Mike Brownnutt

Mike Brownnutt

Department of Philosophy
Doctoral researcher

Contact details

PhD title: The Role of Quasi-Objects in Understanding Science, Religion, and Their Engagement
Supervisors: Dr Stephen Jones, Professor Fern Elsdon-Baker,  Professor Yujin Nagasawa
PhD Philosophy

Qualifications

  • MSci (Physics)
  • PhD (Physics)
  • Habil. (Physics)
  • MA (Theology)

Biography

I obtained a Master’s degree (MSci in physics) and PhD (in experimental quantum mechanics) from Imperial College London, UK. I then spent eight years at the University of Innsbruck, Austria, and wrote my habilitation on my work there, developing scalable architectures for quantum computers.
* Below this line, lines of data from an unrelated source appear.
Relaxed structures from a DFT study of an O vacancy holding one H in amorphous In-Ga-Zn oxide (In:Ga:Zn = 1:4:1)

They can include metastable forms and reference structures, such as a clean host or a free molecule. Learned potentials proposed many of the starting structures, and made any amorphous part.

A periodic cell (Ga48HIn12O101Zn12, charge +1), relaxed in r2SCAN:
174
Lattice="12.8856 0 0 0 12.8856 0 0 0 12.8856" pbc="T T T"
In 1.757 3.364 0.146
O 9.752 4.438 0.14
In 11.92 8.274 0.058
O 12.209 3.127 0.297
O 7.414 3.381 0.285
Ga 1.973 7.871 0.265
O 4.609 12.143 0.347
O 3.915 4.07 0.373
Ga 6.344 0.155 0.464
Ga 9.099 2.613 0.602
O 5.886 8.428 0.654
O 8.464 0.795 0.801
Ga 1.821 10.801 0.914
O 5.428 1.665 1.047
O 3.669 6.722 0.967
O 2.906 9.288 1.011
Ga 11.509 11.769 1.014
O 12.396 0.458 1.273
Ga 10.353 6.014 1.339
O 12.794 10.448 1.258
O 8.275 9.053 1.357
O 0.64 7.572 1.489
Ga 7.382 7.302 1.613
Zn 6.472 10.056 1.641
O 1.551 4.638 1.827
Ga 4.427 8.177 1.845
O 6.978 11.835 1.768
In 3.806 0.626 1.924
O 10.904 7.971 1.909
H 10.048 11.647 1.892
O 2.171 2.01 2.02
Zn 3.531 5.114 2.026
O 2.126 12.22 2.013
Ga 11.697 3.287 2.117
O 10.079 2.446 2.182
Ga 8.57 12.599 2.257
O 11.573 5.091 2.393
O 8.761 6.119 2.351
Ga 0.845 0.7 2.542
O 5.929 6.857 2.72
Zn 0.399 6.02 2.787
Zn 9.661 9.232 2.789
O 5.03 9.569 2.847
In 12.645 9.092 2.952
O 0.006 2.438 3.306
Ga 1.649 3.442 3.299
O 3.497 4.057 3.695
O 6.274 3.723 3.77
O 11.06 10.172 3.831
O 8.519 0.289 3.942
O 4.326 1.173 3.916
O 2.979 7.01 3.915
Zn 9.805 1.811 3.993
Ga 9.155 6.586 4.085
O 8.583 8.29 4.052
O 1.431 9.86 4.069
O 0.175 7.47 4.225
O 0.83 0.157 4.341
Ga 4.831 2.857 4.38
O 1.141 4.841 4.484
Ga 6.056 6.699 4.516
In 4.809 10.013 4.785
O 3.544 11.679 4.804
O 9.289 3.446 4.919
Ga 1.972 8.239 4.863
Ga 1.728 11.527 4.918
O 11.092 0.853 4.988
Ga 7.557 3.884 4.963
Ga 2.992 5.455 4.951
O 7.696 5.866 5.138
O 10.582 6.096 5.073
Ga 4.8 0.07 5.432
Ga 12.783 1.568 5.364
O 6.085 11.485 5.418
Ga 7.687 12.391 5.443
O 6.16 8.338 5.453
O 4.814 5.852 5.649
Ga 10.661 10.438 5.62
O 8.814 10.792 5.591
O 6.392 1.091 5.717
Ga 12.044 7.204 5.721
Zn 7.979 9.086 5.717
O 1.526 2.541 5.901
O 11.914 3.338 5.891
Ga 10.463 4.425 6.003
O 3.537 8.873 5.957
O 4.33 3.21 6.208
Ga 0.624 4.267 6.307
O 11.178 8.717 6.374
O 1.18 8.008 6.621
O 7.044 3.777 6.737
O 2.354 5.166 6.735
O 1.355 11.226 6.705
In 10.524 0.468 6.92
O 12.47 5.843 6.862
O 3.794 0.627 7.02
Ga 2.944 2.271 7.024
Ga 5.373 4.573 7.022
O 11.239 11.421 7.049
O 8.464 0.226 7.066
Ga 8.117 6.09 7.077
In 5.109 7.824 7.194
O 8.615 7.868 7.177
O 12.608 0.971 7.298
Zn 7.037 1.924 7.289
O 9.514 5.002 7.526
In 2.33 9.639 7.551
O 6.372 6.18 7.735
Ga 1.887 6.656 7.684
Ga 10.302 8.278 7.928
O 4.056 10.861 8.014
Zn 0.086 11.923 8.026
O 10.315 2.128 8.324
O 0.181 3.881 8.289
O 3.456 7.42 8.338
Ga 12.15 2.342 8.493
O 6.287 9.107 8.528
Ga 3.37 12.492 8.488
Ga 12.149 5.494 8.741
O 5.175 4.217 8.831
Ga 8.11 12.688 8.823
O 2.752 2.367 8.96
O 11.022 6.991 8.999
O 9.533 9.546 9.039
O 6.418 12.113 9.063
O 7.43 1.605 9.232
O 0.912 6.344 9.22
Ga 5.43 10.588 9.192
O 1.697 12.625 9.185
Ga 7.896 8.725 9.389
O 2.152 9.442 9.584
Zn 9.598 5.86 9.759
O 8.034 6.958 9.778
O 12.513 10.883 9.78
In 9.254 2.831 9.924
Ga 4.039 3.315 9.921
In 6.337 5.695 9.894
O 9.42 12.373 9.989
Ga 1.575 1.308 10.13
O 12.604 1.568 10.111
O 11.05 4.522 10.19
Zn 3.422 8.148 10.191
O 4.198 12.857 10.207
Ga 5.947 0.794 10.319
O 8.178 4.502 10.489
In 10.6 10.729 10.461
Ga 1.679 5.644 10.687
Ga 1.035 10.242 10.749
O 3.264 4.713 10.792
O 5.019 7.158 10.828
O 4.694 10.156 10.86
O 5.166 2.378 11.056
O 7.582 9.367 11.153
O 6.986 0.09 11.649
O 2.552 6.988 11.627
Ga 3.858 11.654 11.638
O 0.617 4.691 11.746
Zn 5.804 8.742 11.671
Zn 9.009 0.172 11.811
O 9.901 1.987 11.763
O 1.623 1.605 11.933
Ga 11.613 4.622 12.014
O 5.956 5.033 11.963
O 0.713 8.894 11.978
O 10.333 9.308 12.026
O 2.052 11.306 11.98
In 12.063 1.284 12.12
Ga 4.226 5.855 12.131
O 10.972 12.209 12.187
Ga 7.976 4.961 12.334
Ga 8.68 8.627 12.422
O 11.235 6.366 12.579
Ga 5.555 3.18 12.788
O 8.123 6.814 12.788

A periodic cell (Ga48HIn12O101Zn12, charge +1), relaxed in HSE06:
174
Lattice="12.8856 0 0 0 12.8856 0 0 0 12.8856" pbc="T T T"
In 1.762 3.367 0.141
O 9.746 4.44 0.138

Given an abiding interest in the relationship between science and religion, I completed another Master’s degree (MA in theology from the University of Chester) considering how faith is understood by various parties in discourse on the relationship between Christianity and science. Since 2015 I have worked at the University of Hong Kong, where I am the Associate Director of the Faith and Science Collaborative Research Forum.

Research

Some conceptions of the practice of science break the enterprise down into the things related to the external (i.e. human-mind-independent) world on the one hand, and things related to human culture on the other. Some conceptions of the practice of religion do much the same. Within a quasi-object framing, however, it is held that we can never apprehend the external world independent of cultural considerations, and we can never create culture independent of the external world. My PhD aims to take the work that is being done on quasi-objects by philosophers of science and technology, and the work being done on quasi-objects by anthropologists and sociologists of religion, and see if insights from the two areas can be fruitfully related.